3. In typical Rangers fashion, they didn’t score the next goal, which would have made the remainder of the game a formality. With two minutes and 24 seconds left in the first, Conor Garland scored after the Rangers let Quinn Hughes weave his way around the top of the offensive zone without any pressure. Of course the Canucks were able to get on the board against the Rangers’ fourth line and third defensive pair.

“We were playing real good hockey and then all of a sudden we change our game a little bit and started turning pucks over in the neutral zone and going cross-ice and stuff like that,” Gerard Gallant said. “You get up and think it’s going to be easy and then all of a sudden it’s a hockey game.”

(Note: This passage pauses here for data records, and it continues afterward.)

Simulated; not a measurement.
{"fragment": "AlCpCl", "formula": "AlC5H5Cl", "abbreviations": {"Cp": "cyclopentadienyl, C5H5"}, "face": "CoAl(110)", "about": "Part of a network of reactions for the thermal atomic layer deposition of CoAl on itself. The slab was cut from the crystal at rev-vdW-DF2's lattice (a = 2.839 Å), and is 6.2 Å thick, with its lowest 50% of atoms held and Al and Co outermost. It's the face that NiAl and RhAl have lowest in rev-vdW-DF2, and its surface energy is 5% above that of CoAl's own lowest, (210), at the middle of the film's range of chemical potentials. In rev-vdW-DF2's tests of this slab with Cl, CO and an adatom, a finer k-mesh than the energies' moved an energy of adsorption by up to 0.02 eV (0.8%), a wider cell (where the site was the same) by 0.006 eV (0.3%), and more held layers by 0.04 eV (1.9%), where the percentages are of those energies' mean size. The clean slab has no moment in rev-vdW-DF2, but r²SCAN+rVV10 has a magnetic state that is 41 meV an atom lower, which isn't used.", "method": "Plane-wave PAW DFT. rev-vdW-DF2 made the structures and vibrations, from starts that learned potentials proposed, and r²SCAN+rVV10, optB88-vdW and RPBE are single points on those structures. optB88-vdW is close kin to rev-vdW-DF2, so their agreement shows little, and RPBE has no dispersion, so it binds large fragments too weakly. A star marks what is adsorbed. Each fragment is alone in its cell on a clean face, where a film that grows is crowded and rough. Energies are electronic, with no zero-point energy unless they say so. The slab is Al32Co32, with its lowest 32 atoms held, in a cell of 0.91 nm² by 22.5 Å, with a dipole correction. Its k-mesh is 2×2 shifted for structures and 3×3 shifted for energies, which are extrapolated from a Gaussian smearing of 0.2 eV. Each energy had a search for lower electronic states. rev-vdW-DF2's also tested for a magnet, and the other methods have spin only where it found one. Free molecules and solids were relaxed in rev-vdW-DF2 too, in cells and meshes of their own, and each method has one cutoff for them and the slab. Atoms count as bonded within 1.22 times the sum of their covalent radii plus 0.1 Å, and hollows of different stacking aren't told apart.", "search": "The learned potential PET-MAD relaxed 112 starts, which were made by docking it at random sites. It then tried 96 changes to the lowest. Another learned potential relaxed 144 more starts. DFT relaxed 3 of the proposed structures.", "known_errors": ["Against 9 binding energies of H, O and small molecules on Ru, Rh and Ir, derived from measurements, the mean absolute error was 0.33 eV (29% of the mean size) in rev-vdW-DF2, 0.49 (43%) in r²SCAN+rVV10, 0.33 (29%) in optB88-vdW and 0.29 (25%) in RPBE. In rev-vdW-DF2, all of them were too strong. RPBE's error is mostly that of NH₃ and two alkanes, which it binds too weakly or not at all. In rev-vdW-DF2, 7 differences between them of over 0.2 eV (0.61 on average) were 25% off, and 100% had the right sign. So rev-vdW-DF2 missed our pass mark (0.2 eV and 25%, with differences under 50% off and 85% right in sign). Trends between faces are barely tested. No measured case had a halogen, a precursor or a large ligand, or was on Mo or a compound.", "In all 26 whole reactions that were checked against tabulated enthalpies (of metal halides, carbonyls and RuO₄), all four methods put the way from the gaseous precursor to the film too far uphill, by a mean 1.6 to 1.9 eV a molecule (47% to 57% of the mean size). Their spread doesn't show this error, and how it's shared among the steps is unknown.", "A random 75 early fragments were searched again, about three times as hard and from another seed. In rev-vdW-DF2 that found a state over 0.1 eV lower (3% of a mean formation energy) in 6 of them, by at most 0.8 eV. The larger ones among them had had about 50 to 65 starts on PET-MAD, where later ones have 112."], "first_starts_that_became_something_else_on_PET-MAD": {"Al(Cp)* + Cl*": 33, "Al(cyclo[CCHCHCHCH])Cl* + H*": 2, "AlCl* + (Cp)*": 1, "Al([CH]1[CH][CH]2[CH][CH]12)* + Cl*": 1, "others": 1}, "formation_energy_eV": {"reaction": "Al(solid) + 5 CH4(g) + HCl(g) → AlCpCl* + 8 H2(g)", "rev-vdW-DF2": 1.84, "r²SCAN+rVV10": 2.1, "optB88-vdW": 1.88, "RPBE": 4.01, "range": "2.17 eV, 88% of their mean size (0.26 eV without RPBE)", "signs": "agree"}, "in_rev-vdW-DF2": {"bonded": "Al to 2 Al and 2 Co; C to 1 Co (×2); C to 1 Al; C to 1 Al and 1 Co (×2)", "bonds_to_the_slab_Å": {"Al1–Co(s)": [2.42, 2.42], "Al1–Al(s)": [2.54, 2.89], "C2–Co(s)": [2.08], "C4–Al(s)": [2.28], "C6–Co(s)": [2.08], "C8–Co(s)": [2.08], "C8–Al(s)": [2.49], "C10–Co(s)": [2.09], "C10–Al(s)": [2.48]}, "own_bonds_Å": {"Al1–C4": 2.18, "C2–C4": 1.52, "C4–C6": 1.52, "C6–C8": 1.45, "C2–C10": 1.45, "C8–C10": 1.5, "Al1–Cl12": 2.14}, "bader_charge_e": -0.38, "bader_charges_e": {"Al1": 1.83, "C2": -0.19, "C4": -0.7, "C6": -0.2, "C8": -0.25, "C10": -0.25, "Cl12": -0.83}, "work_function_eV": {"clean": 5.0, "with_it": 4.81}, "d_band_centre_of_the_bonded_atoms_when_clean_eV": -0.72, "largest_move_of_a_slab_atom_Å": 0.15, "wavenumbers_cm-1": "45 72 122 136 161 194 223 249 294 346 385 510 549 559 723 733 836 839 842 907 914 942 955 970 1026 1032 1143 1205 1245 1287 1314 2878 3028 3034 3041 3046", "poses_and_their_eV_above_it_on_the_structures_mesh": [["Al to 2 Al and 2 Co; C to 1 Co (×2); C to 1 Al; C to 1 Al and 1 Co (×2)", 0.0], ["Al to 2 Al and 2 Co; C to 1 Co (×2); C to 1 Al and 1 Co", 0.6]], "structure_Å": "Al1 0.00 0.00 1.74; C2 3.17 -0.78 1.88; H3 3.52 0.12 2.39; C4 1.75 -1.24 2.15; H5 1.50 -1.06 3.22; C6 1.79 -2.73 1.88; H7 1.06 -3.36 2.38; C8 3.17 -3.16 1.82; H9 3.51 -4.07 2.32; C10 4.04 -1.94 1.82; H11 5.01 -1.96 2.32; Cl12 -0.77 0.54 3.66; Al(s) -1.86 1.32 -0.04; Al(s) 1.43 -1.01 -0.09; Co(s) 0.60 1.33 -0.20; Co(s) -1.05 -1.00 -0.20; Co(s) 3.89 -1.03 -0.05; Co(s) 2.27 -3.32 -0.06; Al(s) 4.76 -3.36 -0.08"}, "run_times": ["a search for a fragment's poses with the learned potential PET-MAD (76 atoms): 711 s on 16 vCPUs (AMD EPYC).", "relaxations with a learned potential, and not DFT (76 atoms): 20 s on one shared H100.", "rev-vdW-DF2 relaxation of a slab, 4 runs (64 to 76 atoms): 17 to 152 s each on 16 vCPUs (AMD EPYC).", "rev-vdW-DF2 single point on a slab, with a search for lower electronic states, 3 runs (64 to 76 atoms): 11 to 427 s each on 16 vCPUs (AMD EPYC).", "r²SCAN+rVV10 single point on a slab, with a search for lower electronic states, 2 runs (64 to 76 atoms): 62 to 107 s each on 16 vCPUs (AMD EPYC).", "optB88-vdW single point on a slab, with a search for lower electronic states, 2 runs (64 to 76 atoms): 23 to 41 s each on 16 vCPUs (AMD EPYC).", "RPBE single point on a slab, with a search for lower electronic states, 2 runs (64 to 76 atoms): 15 to 43 s each on 16 vCPUs (AMD EPYC).", "rev-vdW-DF2 force constants of an adsorbate by finite differences in the DFT code, 2 runs (76 atoms): 337 to 551 s each on 16 vCPUs (AMD EPYC)."]}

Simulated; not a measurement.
{"formula": "Ba2SmCu3O7", "space_group": "Pmmm", "property": "relaxed structure and formation energy", "method": {"name": "r²SCAN", "program": "our DFT code", "known_error": "On compounds of trivalent lanthanides with 4f in the core in our tests, it missed measured volumes by 1.5% and five formation enthalpies by 0.1 eV per atom on average. Its competing phases and elements may have used one too. Put on one zero, their energies agreed within 0.13 meV per atom in nine of ten, but about one magnetic run in fifty ended in another state."}, "notes": ["The hull is built from a list of measured and predicted phases of these elements, in the same method. Most of those were relaxed by a learned potential and then loosely by DFT, which in a few left the potential's cell as it was.", "The states at the Fermi level are averaged over about 0.1 eV.", "A label such as Cu1 counts that element's sites, in the structure's order.", "The formation energy is relative to bcc Ba, rhombohedral Sm, fcc Cu and O₂ molecules.", "Our list of phases has no other structure of this formula, so none was compared.", "Sm is calculated as trivalent, with its 4f electrons held in the core, so their moment and levels are left out. Its PAW file is pslibrary's, regenerated with an added f projector that was set by agreement with VASP.", "Holding 4f in the core leaves false steps in formation energy from one lanthanide to the next. In our tests against measurement, and relative to La₂O₃, the sesquioxides in plain r²SCAN are bound too weakly by 0.4 eV for each Pr, 0.25 for Nd and 0.1 for Sm, and too strongly by up to 0.1 for Tb to Er and 0.2 for Tm. Gd's and Lu's, with 4f in the valence, are 0.15 and 0.2 too weak on that scale. The steps are smaller in alloys. The energy above the hull mostly cancels these steps. A frozen 4f shell overstates the lanthanides' contraction.", "Without a U, r²SCAN can turn an insulating oxide or halide with moments into a metal.", "r²SCAN can give a metal moments that are too large, or that the real one lacks, and can choose the wrong order."], "values": {"formation_energy_eV_per_atom": -2.041, "energy_above_hull_meV_per_atom": 3, "band_gap_eV": 0.0, "states_at_fermi_level_per_eV_per_atom": 0.21, "unenhanced_sommerfeld_coefficient_mJ_per_K2_per_mol_of_atoms": 0.49, "density_g_per_cm3": 6.91, "volume_Å3_per_atom": 13.44, "magnetic_order_without_4f_moments": "antiferromagnetic", "kind_of_order_is_decided_in_this_method": true, "net_moment_without_4f_moments_μB_per_formula_unit": 0.0, "dimensions_of_bonding": 3, "is_polar": false, "nearest_neighbours_Å": {"Cu–O": 1.85, "Sm–O": 2.43, "Ba–O": 2.75}, "neighbours": {"Ba": "10 O at 2.75 to 2.97 Å", "Sm": "8 O (4 at 2.43 and 4 at 2.45 Å) [SmO₈ cube]", "Cu1": "4 O (2 at 1.85 and 2 at 1.94 Å) [CuO₄ square]", "Cu2": "5 O (2 at 1.94, 2 at 1.96 and 1 at 2.25 Å) [CuO₅ square pyramid]", "O1": "2 Cu at 1.94 Å (180° apart) and 4 Ba at 2.86 Å", "O2 and O3": "2 Cu at 1.94 to 1.96 Å (165° apart), 2 Sm at 2.43 to 2.45 Å and 2 Ba at 2.96 to 2.97 Å", "O4": "2 Cu at 1.85 and 2.25 Å (180° apart) and 4 Ba at 2.75 Å"}, "shortest_distances_of_other_pairs_Å": {"Sm–Cu": 3.24, "Ba–Cu": 3.38, "Cu–Cu": 3.49, "Ba–Sm": 3.73, "Ba–Ba": 3.85, "Sm–Sm": 3.85}, "lowest_mixture_of_other_formulas": [{"formula": "Ba2SmCu4O8", "space_group": "Cmmm", "share_of_atoms": 0.641, "formation_energy_eV_per_atom": -1.886, "structure_is_from": "the Materials Project"}, {"formula": "BaSm2CuO5", "space_group": "Pnma", "share_of_atoms": 0.154, "formation_energy_eV_per_atom": -2.918, "structure_is_from": "the Materials Project"}, {"formula": "Ba4Cu2O7", "space_group": "P2_1/c", "share_of_atoms": 0.111, "formation_energy_eV_per_atom": -2.115, "structure_is_by_analogy": true}, {"formula": "Ba2Cu3O6", "space_group": "P2/m", "share_of_atoms": 0.094, "formation_energy_eV_per_atom": -1.609, "structure_is_from": "Alexandria"}], "energy_above_that_mixture_meV_per_atom": 3}, "measured": ["Measured at an unlisted temperature: a = 3.850 Å, b = 3.906 Å and c = 11.734 Å (Physica C (Amsterdam) 324, 161, 1999; COD 1521995). The relaxed volume is 1.0% smaller. In the measured cell, the relaxed fractional coordinates put every atom within 0.19 Å of its measured place. One Sm atom's 8 nearest O in the measured crystal lie at a mean of 2.55 Å, and in the relaxed one the same atoms lie at a mean of 2.44 Å. Either the calculation or the measurement may be at fault, since published coordinates are often much less sure than the cell.", "Measured: volume 13.57 Å³/atom (diffraction)."], "structure": {"cell": {"a": 3.85, "b": 3.886, "c": 11.681}, "sites": [["Ba", "2q", 0, 0, 0.3191], ["Sm", "1a", 0, 0, 0], ["Cu", "1h", 0.5, 0.5, 0.5], ["Cu", "2t", 0.5, 0.5, 0.1494], ["O", "1d", 0.5, 0, 0.5], ["O", "2r", 0, 0.5, 0.1271], ["O", "2s", 0.5, 0, 0.1269], ["O", "2t", 0.5, 0.5, 0.342]], "relaxed_in": "r²SCAN", "before_relaxation": {"source": "a measured one from the Crystallography Open Database", "space_group": "Pmmm", "cell": {"a": 3.85, "b": 3.906, "c": 11.734}, "sites": [["Ba", "2q", 0, 0, 0.3176], ["Sm", "1a", 0, 0, 0], ["Cu", "1h", 0.5, 0.5, 0.5], ["Cu", "2t", 0.5, 0.5, 0.15], ["O", "1d", 0.5, 0, 0.5], ["O", "2r", 0, 0.5, 0.139], ["O", "2s", 0.5, 0, 0.143], ["O", "2t", 0.5, 0.5, 0.334]]}}, "notes_on_the_results": {"notes": ["DFT reaches this structure both by itself and after a learned potential has taken the relaxation's first steps. No distortion of lower symmetry was looked for, except any that an order of spins or orbitals brings, so the crystal may be unstable against one.", "Through its 10 O, Ba shares faces with 4 Ba, 1 Sm and 4 Cu, edges with 1 Ba and 4 Cu, and corners with 6 Ba and 4 Sm. Through its 8 O, Sm shares faces with 2 Ba, edges with 4 Sm and 8 Cu, and corners with 8 Ba. Through its 4 O, Cu1 shares edges with 8 Ba, and corners with 4 Cu (Cu–O–Cu 180°). Through its 5 O, Cu2 shares faces with 4 Ba, edges with 4 Sm, and corners with 5 Cu (Cu–O–Cu 165 to 180°).", "The relaxed crystal is itself among the listed phases, one from the Materials Project, and the Materials Project or the COD lists a sample in its space group."]}, "run_times": {"relaxation_and_ground_state": ["Our DFT code, r²SCAN single point, 12 runs (13 atoms): from 15 s (144 k-points, light settings) to 64 s (144 k-points, spin-polarised, light settings) on 4 vCPUs, summing to 7.0 min.", "Our DFT code, r²SCAN single point, 21 runs: from 13 s (13 atoms, 486 k-points) to 41 s (13 atoms, 486 k-points, spin-polarised) on 16 vCPUs (AMD EPYC), summing to 8.9 min.", "Our DFT code, r²SCAN relaxation, 8 runs (spin-polarised): from 15 s (13 atoms, 100 k-points, 6 steps) to 40 s (26 atoms, 135 k-points, 5 steps) on 16 vCPUs (AMD EPYC), summing to 3.9 min.", "Our DFT code, r²SCAN single point with band energies (26 atoms, 243 k-points, bands at 110 k-points, spin-polarised): 68 s on 16 vCPUs (AMD EPYC).", "Together these used 4.2 vCPU-hours."]}}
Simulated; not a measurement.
{"guest": "Ti", "face": "Mo(110)", "about": "Ti in place of Mo, from the face inwards. That bears on whether it gathers at the face of a growing film of Mo, or is buried in it. The face was cut from the crystal with a = 3.15 Å.", "method": "Plane-wave PAW DFT in VASP 6.6.1, with its usual datasets at 450 eV. rev-vdW-DF2 made the structures, from the proposals of the learned potential PET-MAD. RPBE, BEEF-vdW and r²SCAN+rVV10 are single points on those, with all lengths scaled to each one's own lattice. The face is an ideal one, in a small cell with no other defect, and energies are electronic unless they say otherwise. The slab is Mo48, 11.1 Å thick with its lowest 16 atoms held, in a cell of 0.56 nm² by 24.6 Å. Its k-mesh is 3×3 for structures and 5×5 for energies, which are extrapolated from a Gaussian smearing of 0.2 eV, and have a dipole correction. The slab's runs have no spin, and each state was tested for a magnet from one start in rev-vdW-DF2. Against rev-vdW-DF2's, lengths are +0.9% in RPBE, +0.6% in BEEF-vdW, +0.0% in r²SCAN+rVV10. The guest is counted from solid Ti, and the atom that it replaces from solid Mo.", "search": "One Mo atom was replaced in each of 3 of its planes. At each site, PET-MAD relaxed 32 starts up to 1.5 Å off the site, and DFT the lowest one or two that stayed within 2.4 Å of it and left the other atoms on theirs. Any structure in which whole planes of the film had slid was set aside, even if lower, since these values are for the unfaulted film. The guest may be lower between the atoms or on top of the face, which isn't calculated here, and nor is any barrier.", "known_errors": ["Our check against measurements, mostly quoted ones, had only lone atoms in pure metals, with no halogen and only two on a lattice site. It added the interstitials' zero-point energies. For the deepest H's energy against the enthalpy of solution in the bulk, in 13 cases (H), rev-vdW-DF2 was off by a mean 0.11 eV (26% of their mean size), and by 23% in the changes between them, which missed our mark. The first figure is 43% in RPBE, 54% in BEEF-vdW and 22% in r²SCAN+rVV10. 1 more hadn't ended. For the face's state against the deepest, beside the enthalpy of segregation, in 13 cases (C, S, Si and H), rev-vdW-DF2 was off by a mean 0.24 eV (21% of their mean size), and by 53% in the changes between them, which missed our mark. The first figure is 23% in RPBE, 24% in BEEF-vdW and 29% in r²SCAN+rVV10. 2 more hadn't ended. Those on a lattice site were off by 0.70 eV (50%) and 0.75 eV (79%), against measurements that we had marked beforehand as weak.", "In random samples, the differences between a case's states and tops moved by a mean 0.01 eV (1% of their mean size) and at most 0.06 eV, in 94 cases, with two more k-points each way in rev-vdW-DF2.", "Our DFT code, a second code with its own datasets, differed on those by a mean 0.01 eV (1% of their mean size) and at most 0.13 eV, in 93 cases, and in r²SCAN+rVV10 by a mean 0.02 eV (2% of their mean size) and at most 0.14 eV, in 93 cases. It didn't repeat the formation energies.", "On lattice sites, a larger slab moved those differences in rev-vdW-DF2 by a mean 0.12 eV (18% of their mean size) and at most 0.53 eV, in 9 cases, and the formation energies by a mean 0.10 eV (6% of their mean size) and at most 0.59 eV, in 10 cases.", "Between the atoms, the error from the slab's size hasn't yet been measured.", "With three times the starts, on the same potential, 1 of 102 states and 0 of 4 tops were new or over 0.05 eV lower."], "sites": [{"site_under_the_outermost_atoms_Å": 0.0, "the_guest_lies": "in the site", "formation_energy_eV": {"rev-vdW-DF2": -1.01, "RPBE": -0.91, "BEEF-vdW": -0.95, "r²SCAN+rVV10": -1.03, "range": "0.12 eV, 12% of their mean size", "signs": "agree"}, "energy_over_that_at_4.4_Å_eV": {"rev-vdW-DF2": -0.09, "RPBE": -0.06, "BEEF-vdW": -0.08, "r²SCAN+rVV10": -0.1, "range": "0.04 eV, of values near zero", "signs": "agree"}, "in_rev-vdW-DF2": {"move_off_the_site_Å": 0.08, "height_over_the_clean_face's_outermost_atoms_Å": 0.07, "nearest_neighbours_Å": {"Mo": [2.72, 2.72, 2.77, 2.77, 2.77, 2.77, 3.12, 3.12, 3.14, 3.14]}, "bader_charge_e": 0.93, "largest_move_of_a_film_atom_Å": 0.05, "it_and_its_neighbours_Å": "Ti 0.00 0.00 0.07; Mo 1.29 -0.91 -2.14; Mo -1.29 0.91 -2.14; Mo 2.61 0.94 -0.01; Mo -0.01 -2.77 -0.01; Mo 0.01 2.77 -0.01; Mo -2.61 -0.94 -0.01; Mo 1.28 1.81 -2.12; Mo -1.28 -1.81 -2.12; Mo 2.56 -1.81 -0.01; Mo -2.56 1.81 -0.01"}}, {"site_under_the_outermost_atoms_Å": 2.1, "the_guest_lies": "in the site", "formation_energy_eV": {"rev-vdW-DF2": -0.92, "RPBE": -0.85, "BEEF-vdW": -0.88, "r²SCAN+rVV10": -0.93, "range": "0.08 eV, 9% of their mean size", "signs": "agree"}, "energy_over_that_at_4.4_Å_eV": {"rev-vdW-DF2": -0.01, "RPBE": 0.0, "BEEF-vdW": -0.01, "r²SCAN+rVV10": 0.0, "range": "0.01 eV, of values near zero", "signs": "too near zero to tell"}, "in_rev-vdW-DF2": {"move_off_the_site_Å": 0.02, "height_over_the_clean_face's_outermost_atoms_Å": -2.15, "nearest_neighbours_Å": {"Mo": [2.67, 2.68, 2.73, 2.73, 2.73, 2.73, 2.73, 2.73, 3.06, 3.06, 3.14, 3.15, 3.15, 3.15]}, "bader_charge_e": 1.04, "largest_move_of_a_film_atom_Å": 0.04, "it_and_its_neighbours_Å": "Ti 0.00 0.00 -2.15; Mo 1.30 -0.92 0.00; Mo -1.30 0.92 0.00; Mo -1.29 0.91 -4.38; Mo 1.29 -0.91 -4.38; Mo 0.00 2.73 -2.13; Mo 2.58 0.92 -2.13; Mo 0.00 -2.73 -2.13; Mo -2.58 -0.92 -2.13; Mo -1.28 -1.80 -0.03; Mo 1.27 1.80 -0.03; Mo 1.29 1.82 -4.37; Mo -1.29 -1.82 -4.37; Mo -2.57 1.82 -2.13; Mo 2.57 -1.82 -2.13"}}, {"site_under_the_outermost_atoms_Å": 4.4, "the_guest_lies": "in the site", "formation_energy_eV": {"rev-vdW-DF2": -0.91, "RPBE": -0.85, "BEEF-vdW": -0.87, "r²SCAN+rVV10": -0.93, "range": "0.08 eV, 9% of their mean size", "signs": "agree"}, "in_rev-vdW-DF2": {"move_off_the_site_Å": 0.01, "height_over_the_clean_face's_outermost_atoms_Å": -4.38, "nearest_neighbours_Å": {"Mo": [2.73, 2.73, 2.74, 2.74, 2.74, 2.74, 2.75, 2.75, 3.13, 3.13, 3.15, 3.15, 3.15, 3.15]}, "bader_charge_e": 1.05, "largest_move_of_a_film_atom_Å": 0.02, "it_and_its_neighbours_Å": "Ti 0.00 0.00 -4.38; Mo 1.29 -0.91 -6.60; Mo -1.29 0.91 -6.60; Mo 2.58 0.92 -4.37; Mo 0.00 -2.74 -4.37; Mo 0.00 2.74 -4.37; Mo -2.58 -0.92 -4.37; Mo 1.29 -0.91 -2.13; Mo -1.29 0.91 -2.13; Mo 1.28 1.81 -6.59; Mo -1.28 -1.81 -6.59; Mo 2.57 -1.82 -4.37; Mo -2.57 1.82 -4.37; Mo -1.28 -1.82 -2.14; Mo 1.28 1.82 -2.14"}}], "run_times": ["rev-vdW-DF2 single points on a crystal at several volumes in VASP, 2 runs (1 to 2 atoms): 353 to 539 s each on 16 vCPUs (AMD EPYC).", "RPBE single points on a crystal at several volumes in VASP, 2 runs (1 to 2 atoms): 25 to 63 s each on 16 vCPUs (AMD EPYC).", "BEEF-vdW single points on a crystal at several volumes in VASP, 2 runs (1 to 2 atoms): 420 to 542 s each on 16 vCPUs (AMD EPYC).", "r²SCAN+rVV10 single points on a crystal at several volumes in VASP, 2 runs (1 to 2 atoms): 94 to 160 s each on 16 vCPUs (AMD EPYC).", "a search with the learned potential PET-MAD, 4 runs (48 atoms): 31 to 51 s each on 16 vCPUs (AMD EPYC, Intel Xeon).", "rev-vdW-DF2 relaxation of a slab in VASP, with the learned potential PET-MAD choosing the steps, 5 runs (48 atoms): 748 to 1,050 s each on 16 vCPUs (AMD EPYC).", "rev-vdW-DF2 single point on a slab in VASP, with Bader's charges by critic2, 4 runs (48 atoms): 853 to 1,016 s each on 16 vCPUs (AMD EPYC).", "RPBE, BEEF-vdW and r²SCAN+rVV10 single points on a slab in VASP, 4 runs (48 atoms): 2,922 to 4,254 s each on 16 vCPUs (AMD EPYC).", "rev-vdW-DF2 test for spin in VASP, 4 runs (48 atoms): 1,898 to 8,731 s each on 16 vCPUs (AMD EPYC, Intel Xeon)."]}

I’m sure Vitali Kravtsov and Julien Gauthier held back a good laugh upstairs, watching the site of Will Cuylle, Sammy Blais and Jake Leschyshyn contributing nothing positive in yet another game. It’s beyond frustrating that Kravtsov and Gauthier, two players who could potentially be difference makers, continue to not play, so that Gallant can get his traditional fourth line, even if that fourth line provides no offensive value and is a defensive liability.

4. In the opening minutes of the second, the Canucks drove the play, and it felt like yet another game in which the Rangers would blow a two-goal lead after growing comfortable with their early success. Thankfully, Alexis Lafreniere changed that at 6:23 in the second when he was able to finish off a Jacob Trouba shot by pushing the puck through the last inches of the crease and into the net. For Lafreniere, it was his second goal in as many games after this overtime winner on Monday, and for the Kid Line, it was their second goal of the game with all three members of it getting on the scoresheet.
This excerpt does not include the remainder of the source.